Description of Stones in the Black Hills Stone Tapestry Garden

Stone #2: Stream of Energy

Water is the visual theme I chose for the Black Hills Stone Tapestry Garden. It is a metaphor for the powerful energy of nature. I designed a pattern of flowing movement of water on this stone. The image carved on the side facing Sixth Street is based on the leaves of Aspen tree that are one of the indigenous trees in the Black Hills.

Stone #3: Seeking Opportunity

Stone #3 represents the impression of the frantic energy of movement that came with the gold rush to the region. I chose to carve lines of large circular movements with handprints and the new appearance of shoe prints representing the introduction of miners and new settlers.
The spiritual way of life on the land for the Native people was challenged by this new energy of movement.

Stone #4: Migration

The design for this stone expresses the movement and energy that arose with the coming of new emigrants into this region. The design explores the form of a wagon wheel with a horizontal wave pattern travelling across. There is also another design layered on top made of thin lines crisscrossing the surface reminiscent of grids on maps showing earlier traveling routes. This design speaks to the introduction of new emigrants traveling by carts and wagons across the land.

Stone #5: Emergence of Horse

This stone explores the introduction of the horse to the region. The design shows abstracted images of horses emerging within waves of flowing movement. Horses brought a significant change to the Native people of this land.
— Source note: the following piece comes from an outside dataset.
["O", 0.3718, 0.4057, 0.857], ["O", 0.1796, 0.1604, 0.6965], ["O", 0.3957, 0.6493, 0.7705], ["O", 0.9689, 0.6633, 0.8648], ["O", 0.492, 0.9611, 0.7552], ["Al", 0.504, 0.6587, 0.944], ["O", 0.0139, 0.4667, 0.7648], ["O", 0.4669, 0.4781, 0.6483], ["O", 0.6044, 0.2085, 0.7968], ["O", 0.6748, 0.5911, 0.7061], ["O", 0.0821, 0.0855, 0.7485], ["Al", 0.9954, 0.179, 0.9427], ["O", 0.6377, 0.3183, 0.6469], ["O", 0.9146, 0.0418, 0.9127], ["O", 0.5193, 0.5199, 0.9631], ["O", 0.4818, 0.9909, 0.9632], ["O", 0.2003, 0.7051, 0.7092], ["Al", 0.8658, 0.5152, 0.8419], ["Ti", 0.7449, 0.0412, 0.8264], ["O", 0.8387, 0.6678, 0.649], ["O", 0.4318, 0.1756, 0.8516], ["O", 0.6349, 0.8961, 0.8012], ["O", 0.0356, 0.5157, 0.649], ["Ti", 0.5833, 0.4443, 0.7329], ["O", 0.9912, 0.4739, 0.8268], ["Ti", 0.8218, 0.1945, 0.6927], ["Ti", 0.393, 0.4009, 0.8964], ["Ti", 0.9896, 0.0607, 0.8726], ["O", 0.1828, 0.8432, 0.9636], ["O", 0.7004, 0.3442, 0.9625], ["Ti", 0.5077, 0.1848, 0.6722], ["O", 0.3314, 0.1421, 0.9628], ["O", 0.151, 0.6313, 0.9121], ["O", 0.1727, 0.0961, 0.8065], ["Al", 0.8277, 0.8712, 0.9354], ["O", 0.0869, 0.2308, 0.8521], ["O", 0.7064, 0.3576, 0.8556], ["O", 0.4779, 0.864, 0.7005], ["O", 0.0179, 0.4949, 0.9639], ["Al", 0.003, 0.0423, 0.7128], ["O", 0.1032, 0.9861, 0.8638], ["O", 0.5691, 0.4302, 0.9064], ["O", 0.7397, 0.2269, 0.9075], ["O", 0.2576, 0.2053, 0.9018], ["Ti", 0.3094, 0.1594, 0.7297], ["O", 0.4895, 0.999, 0.647], ["Ti", 0.0966, 0.968, 0.7763], ["O", 0.3352, 0.6881, 0.6484], ["O", 0.1726, 0.32, 0.6468], ["Ti", 0.8437, 0.3514, 0.9367], ["Al", 0.893, 0.431, 0.7349], ["O", 0.0237, 0.0051, 0.6464], ["Ti", 0.7237, 0.5768, 0.9292], ["O", 0.4488, 0.0912, 0.9054], ["Al", 0.608, 0.1607, 0.7586], ["Ti", 0.3454, 0.8799, 0.7202], ["Ti", 0.5698, 0.3142, 0.8222], ["Al", 0.5079, 0.8296, 0.7747], ["O", 0.6328, 0.065, 0.8543], ["O", 0.875, 0.1922, 0.8036], ["O", 0.5015, 0.2314, 0.7435], ["Ti", 0.2416, 0.2759, 0.8277], ["O", 0.7613, 0.4804, 0.7514], ["O", 0.6304, 0.1593, 0.6931], ["O", 0.439, 0.3646, 0.8044], ["O", 0.9177, 0.5659, 0.7046], ["O", 0.1547, 0.3173, 0.9632], ["Al", 0.7805, 0.6107, 0.7794], ["Ti", 0.1533, 0.9861, 0.6687], ["O", 0.995, 0.8787, 0.699], ["O", 0.9329, 0.7874, 0.7779], ["Ti", 0.1738, 0.5117, 0.9344], ["O", 0.6438, 0.8384, 0.6487], ["O", 0.3266, 0.0234, 0.6979], ["Ti", 0.3352, 0.9953, 0.9426], ["O", 0.1644, 0.8494, 0.6472], ["O", 0.6659, 0.8318, 0.9636], ["O", 0.8362, 0.9694, 0.8486], ["O", 0.9037, 0.7731, 0.916], ["Al", 0.4937, 0.8424, 0.6626], ["O", 0.8133, 0.6608, 0.9653], ["Ti", 0.0209, 0.3809, 0.7981], ["O", 0.0188, 0.3372, 0.9203], ["O", 0.3561, 0.5323, 0.9171], ["O", 0.2117, 0.3887, 0.7997], ["Ti", 0.2831, 0.0707, 0.882]]}, "definitions": "The barrier for holes is the channel's valence edge less the insulator's, and that for electrons is the insulator's conduction edge less the channel's. By our own rule, the glass's valence edge passes over one filled level for every 20 anions, which in oxides usually puts it 0.2 to 0.7 eV under the highest, and with nitrogen can put it further. Its conduction edge passes over up to as many empty levels that are spread over fewer than ten atoms.", "run_times": ["r²SCAN and HSE06 on the channel's crystal (8 atoms): 8 s on 16 vCPUs (Intel Xeon).", "melt, quench and vibrations of the glass with PET-MAD, 6 runs (114 atoms): 1,011 to 3,259 s each on 4 vCPUs (AMD EPYC, Intel Xeon).", "r²SCAN relaxation of the glass in the DFT code, 6 runs (114 atoms): 155 to 1,145 s each on 16 vCPUs (AMD EPYC, Intel Xeon).", "levels of the glass in the DFT code, once with HSE06 and twice with dielectric-dependent PBE0, 6 runs (114 atoms): 428 to 789 s each on 16 vCPUs (AMD EPYC, Intel Xeon).", "melt and quench of the insulator on the channel with PET-MAD, 10 runs (277 atoms): 610 to 2,053 s each on 16 vCPUs (AMD EPYC, Intel Xeon).", "r²SCAN relaxation of the stack in the DFT code, 10 runs (373 atoms): 211 to 459 s each on 16 vCPUs (AMD EPYC, Intel Xeon)."]}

The Native people in turn developed a deep respect and affinity for the horse that still continues to this day.

Artist's Message:

As the sun rises and sets in the Main Street Square, the visitors will see the artwork change depending on the light. Sometimes the carved reliefs will be subtler or they can be more defined. It is my hope that the visitor will walk among the stones and experience the changing light. The carved reliefs are abstracted designs that can give rise to one's own imagination and vision.

Since returning to Berkeley this past October, I am currently working intensively on the design for the Badlands Spire on Main Street. I look forward to returning to Rapid City in June for my fifth summer of work to finish this project. It has been an incredible experience to live and work in this diverse community. I feel honored and touched by everyone's support and their openness to me.